Step function for greaterthan I need to avoid using an if statement that does a $\geq$ comparison, (I'm writing HLSL code for the xbox).
I need a function such that $f(x, y) = 0$ when $x < y$ and $f(x,y)=1$ when $x \geq y$.
(Shader programmers note, I can't use the step function as it's just as slow in this case).
Sorry if this question has cropped up before, I'm not sure what terms to use (so if someone can point me in the right direction, or improve my question tagging that'd be great).
 A: What about something like $f(x,y) = \dfrac{x-y}{2|x-y|} + \frac{1}{2}$? When $x<y$, we get 0 and when $x>y$, we get 1. However, it depends on how the language interprets $0/0$ for the case when $x=y$. If it was something like java, you could just catch a divide by zero exception and have it return 1. Then this function would great.
Of course, this depends on having a form of the absolute value statement for the language that doesn't use an if statement - but many languages have very witty inbuilt functions for this case. Is this sort of what you were looking for?
A: Your function is discontinuous. All mathematical operations usually implemented in programming languages, such as addition, multiplication, exponentiation etc. are continuous. Thus there cannot be a fully mathematical solution to your problem; every solution must involve some trick to deal with the discontinuity. Mixedmath's proposal does this by treating the case $x=y$ separately, e.g. by an exception.

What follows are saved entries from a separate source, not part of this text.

Task: estimate the ML-HSE result for Ag3CoI8 (silver cobalt iodide) in #21.
Answer: estimated E_gap 0.00 eV

Q: What does ML-r²SCAN give for LaIn7B6Mo2O26 in #65?
A: The hole effective mass mh* is 12.0 mₑ.

Q: What does ML-HSE06+SOC give for a Hg0.3125Zn0.6875S/Si heterostructure, strained to Ge (110) (remark: this method failed a lab check)?
A: The conduction band discontinuity ΔEc (positive if higher in Si) is 0.22 eV.

Task: estimate the ML-r2SCAN with HSE06 band edges result for a cesium-on-copper antisite defect (Cs_Cu) in CsCuHfSe2S in #63 (remark: further charges may be stable).
Answer: (+/0) donor level above the valence band 0.70 eV

Task: estimate the ML-r2SCAN with HSE06's shift result for a-Ge48Si19Te33 (remark: a learned potential made the glass; this method failed a lab check).
Answer: estimated Tauc band gap 0.55 eV

Q: What does ML-r2SCAN+rVV10 give for C4H12Cl3CuN2 in C2/c?
A: The ΔEf is -0.39 eV per atom.

Q: What does ML-HSE give for C10H16N10S2Zn in #15?
A: The estimated E_gap is 5.29 eV.

Q: What does ML-r²SCAN give for ordered Ba0.5Ca0.5PtCu in #164?
A: The B0 is 75 GPa.

Q: What does ML-r²SCAN give for ordered MgGa0.25Al0.75 in #25?
A: The B0 is 56 GPa.

Task: estimate the ML-r²SCAN result for a-As7Se59S34 (remark: a learned potential made the glass).
Answer: dielectric constant κ (static) 6.93

Q: What does ML-r2SCAN+rVV10 give for the RuAl(110)/SrO-terminated SrTiO3(001) interface (remark: this method failed a lab check)?
A: The interface separation energy is 0.95 J m⁻².

Q: What does ML-DD-RSH-CAM with spin-orbit coupling give for La14Ge3Pd9O54 in #2?
A: The estimated E_gap is 2.39 eV.

Task: estimate the ML-r2SCAN+rVV10 result for a film of Pnma BeAl2O4(100) on Fm-3m TiN(100) (remark: this method failed a lab check).
Answer: work of separation per unit area 1.77 J m⁻²

Task: estimate the ML-r2SCAN+rVV10 result for amorphous 56.2Ta2O5-22.3Sc2O3-21.4TiO2 (mol%) (remark: a learned potential made the glass).
Answer: volumetric mass density 6.66 g/cm^3

Q: What does ML-r²SCAN give for Ti4InAs (titanium indium arsenide) in #124?
A: The modulus of elasticity in shear is 67 GPa.

Task: estimate the ML-r2SCAN with HSE06 band edges result for BeCu on CdTe(001) (remark: this method failed a lab check).
Answer: Ec − EF at the interface 0.36 eV

Task: estimate the ML-r2SCAN+rVV10 result for ordered Sr0.5Ca0.5Se in #123.
Answer: B0 49.8 GPa

Q: What does ML-r²SCAN give for the intermetallic Fe3Pt (101) surface in #71?
A: The workfunction is 4.13 eV.

Task: estimate the ML-HSE result for Ga on Ge's site in Cu2ZnGeTe4 in I-4 (remark: further charges may be stable).
Answer: (0/-) acceptor level above the valence band 0.02 eV

Q: What does ML-r2SCAN and r2SCAN+rVV10 give for Tl2ReO3F3 in P3m1?
A: The clamped-ion dielectric permittivity ε(∞) is 3.61.

Task: estimate the ML-r2SCAN+rVV10 result for ZnBe2Te3 (zinc beryllium telluride) in #9 (T/K = 300).
Answer: isotopically pure κph 20.6 W m⁻¹ K⁻¹

Task: estimate the ML-r²SCAN result for intermetallic Mg2Ir6Sn in #115.
Answer: ΔEf -0.19 eV per atom

Q: What does an ML model of the study of adsorption in HSE06 (starting from r2SCAN's structures) give for the (001) surface of LiSn3Te4 in I4/mmm?
A: The HSE06 adsorption energy of N is 2.07 eV.

Q: What does ML-r2SCAN+U and HSE06 give for Cr(SbF4)F in #31?
A: The static relative permittivity is 8.6.

Task: estimate the ML-r²SCAN result for Fe68B23Ge9 amorphous alloy (remark: a learned potential made the glass; the modulus is about 15% above a fully relaxed glass's).
Answer: Young's modulus E 168 GPa

Q: What does ML-r2SCAN+rVV10 give for a film of Fm-3m Al(110) on P-6m2 WC(10-10) (remark: this method failed a lab check)?
A: The work of separation per unit area is 3.39 J m⁻².

Task: estimate the ML-r²SCAN result for the (11-20) surface of Zr6IrGa2 in P-62m.
Answer: specific surface energy 1.76 J m⁻²

Q: What does an ML model of a dielectric-dependent hybrid+SOC give for a LaInO3/PbZrO3 heterostructure, strained to SrHf0.25Ti0.75O3 (001) (remark: this method failed a lab check)?
A: The valence band discontinuity ΔEv (positive if higher in LaInO3) is -0.61 eV.

Q: What does ML-r²SCAN give for YRh5 on BP(001)?
A: The γ_int is -0.15 J m⁻².

Q: What does ML-r2SCAN+rVV10 give for CaZr3ScGaGeO13 in #4?
A: The estimated E_gap is 2.66 eV.

Task: estimate the ML-r²SCAN result for a single Zn ↔ In site swap in ZnIn2S4 (ZIS) in #164 (charge: 0).
Answer: close anti-site pair energy 0.32 eV

Q: What does ML-r2SCAN+rVV10 give for the 1L-SnS2/ZrN(100) interface?
A: The unrelaxed W_sep is 2.96 J m⁻².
| Compound | Space group | Case | Theory | Remark | Result |
|---|---|---|---|---|---|
| hexagonal WS$_2$ | P6$_3$/mmc | point defect N$_\text{S}$ | ML-hybrid DFT (HSE06) | further charges may be stable | (0/1-) thermodynamic transition level below the conduction band edge 1.40 eV |
| monoclinic BaBiMn$_2$O$_6$ | Cm | - | ML-r²SCAN+U | - | volume dependence of the magnetic moment, ∂ln m/∂ln V 0.34 |
| Sr2In3Ga3Ru4 | Pmm2 | - | ML-DFT (r2SCAN) | - | ε$_2$ at 0.75 eV excluding the intraband (Drude) term 39.8 |
| interface between Ni$_3$Sn$_4$ and BP (001) | - | - | ML-r²SCAN with HSE06 band edges | this method failed a lab check | hole barrier height 0.71 eV |
| monoclinic Cu$_3$Ga$_3$Te$_4$Se$_2$ | C2 | point defect Mg$_\text{Cu}$ | ML-r²SCAN+rVV10 with HSE06 band edges | further charges may be stable | (1+/0) thermodynamic transition level below the conduction band edge 0.00 eV |
| tetragonal V$_9$O$_{21}$(SbO$_4$) | I$\bar{4}$ | (120) face, from the bulk band edges | ML-hybrid DFT (HSE06) | - | CBM depth below vacuum 6.46 eV |
| rhombohedral Sr$_4$Te$_3$ | R$\bar{3}$m | - | ML-r²SCAN+rVV10 | - | ρ$_{0λ}$ product 171 ×10⁻¹⁶ Ω m² |
| ZrNiIr2 | R-3m | - | ML-DFT (r2SCAN) | - | μ_0M_s 0.042 T |
| triclinic O$_{10}$H$_{16}$MoN$_6$ | P$\bar{1}$ | - | ML-DFT (r2SCAN) | - | band gap E$_g$ neglecting spin-orbit coupling (r2SCAN) 3.88 eV |
| BaSrLaBiO6 | P-1 | - | ML-r²SCAN+rVV10 | - | E(VB) − E(VB−1) 0.004 eV |
| orthorhombic AcScO$_2$Te | Cmcm | - | ML-hybrid DFT (HSE06) | - | predicted direct band gap with SOC 2.15 eV |
| monoclinic Ba$_2$Ag$_2$Al$_3$ | C2/m | - | ML-DFT (r2SCAN) | - | ε$_2$ at 1.25 eV excluding the intraband (Drude) term 21.3 |
| hexagonal SrGa$_3$ | P6$_3$/mmc | - | ML-DFT (r2SCAN) | - | C13 27 GPa |
| La3Ni4Zn4 | Immm | neutral La vacancy | ML-DFT (r2SCAN) | - | vacancy-induced Δμ$_{tot}$ 0.002 Bohr magnetons |
| orthorhombic La$_5$ScAg$_6$ | Immm | - | ML-DFT (r2SCAN) | - | ρ$_{0λ}$ product 16.1 ×10⁻¹⁶ Ω m² |
| N9H4OF4 | P1 | - | ML-r²SCAN+rVV10 shifted to the HSE06 gap | - | birefringence at a wavelength of 589 nm 0.51 |
| YZnPd | C2/m | - | ML-DFT (r2SCAN) | - | ε$_2$ at 5 eV excluding the intraband (Drude) term 6.31 |
| Hg$_{0.375}$Cd$_{0.625}$S–In$_{0.9375}$Ga$_{0.0625}$As$_{0.5625}$P$_{0.4375}$ heterointerface (substrate: InP(001)) | - | - | ML-HSE06 + spin-orbit coupling | - | predicted E$_g$(Hg$_{0.375}$Cd$_{0.625}$S) 1.35 eV |
| monoclinic K$_5$Rb$_3$Mg$_3$In$_6$F$_{32}$ | P2$_1$ | - | ML-DFT (r2SCAN) | - | cohesive energy of the solid 4.23 eV per atom |
| MoCr3Pd12 | P4/mmm | - | ML-DFT (r2SCAN) | - | elastic modulus 184 GPa |
| (110) orthorhombic Ca$_3$ZnO$_4$ surface | Pmn2$_1$ | - | ML-DFT (r2SCAN) | - | predicted surface bandgap E$_g$ 2.67 eV |
| hexagonal CaAg$_2$ | P6/mmm | - | ML-DFT (r2SCAN) | - | ε$_2$ at 1.5 eV excluding the intraband (Drude) term 14.3 |
| C5H6TaO7V3 | P21 | - | ML-r²SCAN+rVV10 | - | Debye characteristic temperature 341 K |
| monoclinic Ra$_5$Ga$_5$Si$_2$Ge$_3$H$_5$ | Pm | - | ML-DFT (r2SCAN) | - | Debye temperature θ$_D$ from the average phonon frequency 636 K |
| monoclinic Mg$_2$Mn$_6$Sn | C2/m | - | ML-DFT (r2SCAN) | - | formation energy with SOC 0.01 eV per atom |
| cubic HfCu$_5$ | F$\bar{4}$3m | - | ML-DFT (r2SCAN) | - | site magnetic moment (max.) 0.180 Bohr magnetons |
| InMgZrCu | P4mm | - | ML-DFT (r2SCAN) | - | width of the hyperbolic frequency range 0.000 eV |
| orthorhombic WMo$_2$Ru$_5$ | Fmm2 | - | ML-DFT (r2SCAN) | - | reflectance at a wavelength of 550 nm 63.8 % |
| Ga$_4$GeO$_8$ (20$\bar{1}$) [C2/m]/LiC (112) [Immm] stack | - | - | ML-r²SCAN+rVV10 | - | shortest interatomic distance across the interface 1.82 angstrom |
| non-crystalline Al–Zr–Nb–O (15.5 at.% Al, 15.5 at.% Zr, 4.2 at.% Nb and 64.8 at.% O) | - | - | ML-r²SCAN+rVV10 | a learned potential made the glass | average cation coordination number 5.64 |
| orthorhombic Mn$_7$Ni$_{17}$P$_9$ | Pmc2$_1$ | - | ML-DFT (r2SCAN) | - | ħω_p (max) 2.28 eV |
| monoclinic C$_{13}$H$_{14}$N$_2$O$_4$S$_2$ | P2$_1$ | - | ML-DFT (r2SCAN) | - | E$_{ZPE}$ 202 meV atom⁻¹ |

Surrogate-model predictions for known or invented materials (not simulated directly).

At the ML-r²SCAN level, amorphous Hf32.4Y7.1O30.2N30.2 (remark: a learned potential made the glass) shows a low-frequency dielectric constant of 24.0.
At the ML-r²SCAN level, amorphous gallium-silicon (23 at.% Ga and 77 at.% Si) (remark: a learned potential made the glass) shows a low-frequency dielectric constant of 15.9.
According to ML-r²SCAN, amorphous Cr56Ta44 oxide (remark: a learned potential made the glass) has a low-frequency dielectric constant of 15.9.
At the ML-r²SCAN level, amorphous Ta-Al-Y-O (cation ratio Ta:Al:Y = 57:33:10) (remark: a learned potential made the glass) shows a low-frequency dielectric constant of 14.5.
According to ML-r²SCAN, amorphous Si25.7B12.7O43.7N17.9 (remark: a learned potential made the glass) has a low-frequency dielectric constant of 4.56.
According to ML-r²SCAN, amorphous Al-Ba-O (cation ratio Al:Ba = 59:41) (remark: a learned potential made the glass) has a low-frequency dielectric constant of 11.4.
At the ML-r²SCAN level, amorphous Ge/Al-doped SnO2 (18 cation % Ge and 5 cation % Al) (remark: a learned potential made the glass) shows a low-frequency dielectric constant of 13.5.
According to ML-r²SCAN, amorphous Te32Se46P22 (remark: a learned potential made the glass) has a low-frequency dielectric constant of 18.4.
At the ML-r²SCAN level, amorphous Ta44Al39Hf17 oxynitride with 26% N (remark: a learned potential made the glass) shows a low-frequency dielectric constant of 17.2.
According to ML-r²SCAN, amorphous Si-doped Nb2O5 (17 cation % Si) (remark: a learned potential made the glass) has a low-frequency dielectric constant of 18.2.
At the ML-r²SCAN level, amorphous indium-silicon-selenium (27 at.% In, 17 at.% Si and 56 at.% Se) (remark: a learned potential made the glass) shows a low-frequency dielectric constant of 14.6.
At the ML-r²SCAN level, amorphous hafnium-selenium (24 at.% Hf and 76 at.% Se) (remark: a learned potential made the glass) shows a low-frequency dielectric constant of 15.0.
At the ML-r²SCAN level, amorphous Y44Zr34Ti22 oxide (remark: a learned potential made the glass) shows a low-frequency dielectric constant of 22.2.
At the ML-r²SCAN level, amorphous Ge17Sn7Se76 (remark: a learned potential made the glass) shows a low-frequency dielectric constant of 9.1.
At the ML-r²SCAN level, amorphous Hf-Al-La-O (cation ratio Hf:Al:La = 44:34:22) (remark: a learned potential made the glass) shows a low-frequency dielectric constant of 17.2.
According to ML-r²SCAN, amorphous Si44Ga25Se31 (remark: a learned potential made the glass) has a low-frequency dielectric constant of 13.5.
According to ML-r²SCAN, amorphous Sr49.8La3.8O28.3N18.1 (remark: a learned potential made the glass) has a low-frequency dielectric constant of 16.5.
According to ML-r²SCAN, amorphous Si74Sn26 oxide (remark: a learned potential made the glass) has a low-frequency dielectric constant of 5.55.
At the ML-r²SCAN level, amorphous Si-Zn-Ti-Sn-O (cation ratio Si:Zn:Ti:Sn = 71:19:5:5) (remark: a learned potential made the glass) shows a low-frequency dielectric constant of 5.54.
According to ML-r²SCAN, amorphous Si0.685N0.315:H (27 at.% H, ρ = 2.736 g/cm³) (remark: a learned potential made the glass) has a low-frequency dielectric constant of 12.4.
According to ML-r²SCAN, amorphous W/La-doped ZnO (13 cation % W and 6 cation % La) (remark: a learned potential made the glass) has a low-frequency dielectric constant of 15.3.
At the ML-r²SCAN level, amorphous Zn-In-Al-Ga-O (cation ratio Zn:In:Al:Ga = 32:27:27:14) (remark: a learned potential made the glass) shows a low-frequency dielectric constant of 12.2.
According to ML-r²SCAN, amorphous Nb38Ti32Si30 oxide (remark: a learned potential made the glass) has a low-frequency dielectric constant of 14.9.
At the ML-r²SCAN level, amorphous Ge-doped WO3 (7 cation % Ge) (remark: a learned potential made the glass) shows a low-frequency dielectric constant of 11.5.
According to ML-r²SCAN, amorphous Si72Co14Zn14 at 2.348 g/cm³ (remark: a learned potential made the glass) has a low-frequency dielectric constant of 18.8.
At the ML-r²SCAN level, amorphous Co63Si37 oxide (remark: a learned potential made the glass) shows a low-frequency dielectric constant of 8.4.
According to ML-r²SCAN, amorphous indium-germanium-selenium-sulfur (12 at.% In, 17 at.% Ge, 68 at.% Se and 3 at.% S) (remark: a learned potential made the glass) has a low-frequency dielectric constant of 11.1.
At the ML-r²SCAN level, amorphous barium-carbon-hydrogen (38 at.% Ba, 53 at.% C and 9 at.% H, ρ = 2.543 g/cm³) (remark: a learned potential made the glass) shows a low-frequency dielectric constant of 14.9.
According to ML-r²SCAN, amorphous Al-B-Mg-O (cation ratio Al:B:Mg = 53:31:16) (remark: a learned potential made the glass) has a low-frequency dielectric constant of 7.07.
According to ML-r²SCAN, amorphous tantalum-silver-tellurium (52 at.% Ta, 33 at.% Ag and 15 at.% Te) (remark: a learned potential made the glass) has a low-frequency dielectric constant of 19.6.
At the ML-r²SCAN level, amorphous Si23Y12.1Mg5.2O39.9N19.7 (remark: a learned potential made the glass) shows a low-frequency dielectric constant of 11.1.
According to ML-r²SCAN, amorphous Sn-Ga-Si-Zn-O (cation ratio Sn:Ga:Si:Zn = 59:18:13:10) (remark: a learned potential made the glass) has a low-frequency dielectric constant of 12.7.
- CaSr2BN3 (space group P4/mmm), hydrogen interstitial defect (H_i): ML-DFT-HSE06 (remark: further charges may be stable) transition level above valence band (+1/0) 1.6 eV
- Mg3YSb5Se6S6 (space group Cm), selenium-site oxygen (O_Se): ML-DFT-HSE06 (remark: further charges may be stable) transition level above valence band (+1/0) 0.0 eV
- CuLa3SiSe7 (space group P6_3), lanthanum-site zirconium (Zr_La): ML-DD-RSH-CAM (remark: further charges may be stable) transition level above valence band (+1/0) 1.9 eV
- AlKO2 (space group Pna2_1), aluminum-site silicon (Si_Al): ML-r²SCAN with HSE06 band edges (remark: further charges may be stable) transition level above valence band (+1/0) 5.4 eV
- Zn3Sb2As4 (space group P4_32_12), zinc self-interstitial (Zn_i): ML-DFT-HSE06 (remark: further charges may be stable) transition level above valence band (+1/0) 0.9 eV
- AlPO4 (space group P3_121), oxygen-site nitrogen (N_O): ML-r²SCAN with HSE06 band edges (remark: further charges may be stable) transition level above valence band (+1/0) 1.4 eV
- dolomite-type MgSnB2O6, oxygen-site fluorine (F_O): ML-r²SCAN with HSE06 band edges (remark: further charges may be stable) transition level above valence band (+1/0) 4.6 eV
- SbAsTe3 (space group R3m), tellurium-site iodine (I_Te): ML-r²SCAN with HSE06 band edges (remark: further charges may be stable) transition level above valence band (+1/0) 0.5 eV
- Li4Ta3NbO12 (space group R3), interstitial H: ML-DFT-HSE06 (remark: further charges may be stable) transition level above valence band (+1/0) 4.4 eV
- AgCaP (space group P6_3/mmc), vacant phosphorus site (Va_P): ML-DD-RSH-CAM (remark: further charges may be stable) transition level above valence band (+1/0) 0.4 eV
- BaF2 (space group Fm-3m), barium-site yttrium (Y_Ba): ML-r²SCAN with HSE06 band edges (remark: further charges may be stable) transition level above valence band (+1/0) 8.1 eV
- MoSrO4 (space group P2_1/c), vacant oxygen site (Va_O): ML-r²SCAN with HSE06 band edges (remark: further charges may be stable) transition level above valence band (+1/0) 4.2 eV
- In31GdO48 (space group P2), indium-site magnesium (Mg_In): ML-r²SCAN with HSE06 band edges (remark: further charges may be stable) transition level above valence band (+1/0) 0.4 eV
- CaBa2B2As4 (space group C2/m), vacant arsenic site (Va_As): ML-DD-RSH-CAM (remark: further charges may be stable) transition level above valence band (+1/0) 1.1 eV
- Bi14O16(SeO4)5 (space group C2), interstitial O: ML-r²SCAN with HSE06 band edges (remark: further charges may be stable) transition level above valence band (+1/0) 1.0 eV
- LaP2O9I (space group Pbcm), hydrogen interstitial defect (H_i): ML-r²SCAN with HSE06 band edges (remark: further charges may be stable) transition level above valence band (+1/0) 2.9 eV
- WSb6O12 (space group R-3), antimony-site selenium (Se_Sb): ML-r²SCAN with HSE06 band edges (remark: further charges may be stable) transition level above valence band (+1/0) 2.3 eV
- MgK2Ge (space group Cmcm), aluminum interstitial defect (Al_i): ML-DFT-HSE06 (remark: further charges may be stable) transition level above valence band (+1/0) 0.5 eV
- MgCu2GeTe4 (space group I-42m), copper-site zinc (Zn_Cu): ML-DFT-HSE06 (remark: further charges may be stable) transition level above valence band (+1/0) 0.9 eV
- AgNa2PS4 (space group P4/n), sulfur-on-sodium antisite (S_Na): ML-r²SCAN+rVV10 with HSE06 band edges (remark: further charges may be stable) transition level above valence band (+1/0) 0.7 eV
- GaAg2BS4 (space group I-4), silver-site strontium (Sr_Ag): ML-DFT-HSE06 (remark: further charges may be stable) transition level above valence band (+1/0) 2.8 eV
- Al2C3N6 (space group R-3c), vacant nitrogen site (Va_N): ML-DFT-HSE06 (remark: further charges may be stable) transition level above valence band (+1/0) 3.6 eV
- NdAs2PS7 (space group P21), interstitial S: ML-r²SCAN+rVV10 with HSE06 band edges (remark: further charges may be stable; 4f levels left out) transition level above valence band (+1/0) 0.6 eV
- HgMgSe2 (space group P-4m2), selenium-on-mercury antisite (Se_Hg): ML-DFT-HSE06 (remark: further charges may be stable) transition level above valence band (+1/0) 0.5 eV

If your language uses IEEE-like floats and allows bitwise float-to-int conversions and bit shifts, you could convert your float to an int bitwise and shift the sign bit to the least significant bit. In C, you could compute your function something like this:
double d = x - y;
unsigned long f = 1 - ((* (unsigned long *) &d) >> 63);

(assuming that both double and unsigned long are 64-bit types). In Java, it would be
long f = 1 - (Double.doubleToLongBits (x-y) >>> 63);

(where you need the logical right-shift operator >>>, not the arithmetic one >>).
Note that any efficient implementation of the absolute value operation used in mixedmath's solution would also have to work on this level, by masking out the sign bit of IEEE-style floats; as mixedmath pointed out, a high-level implementation that compares against $0$ wouldn't avoid a comparison.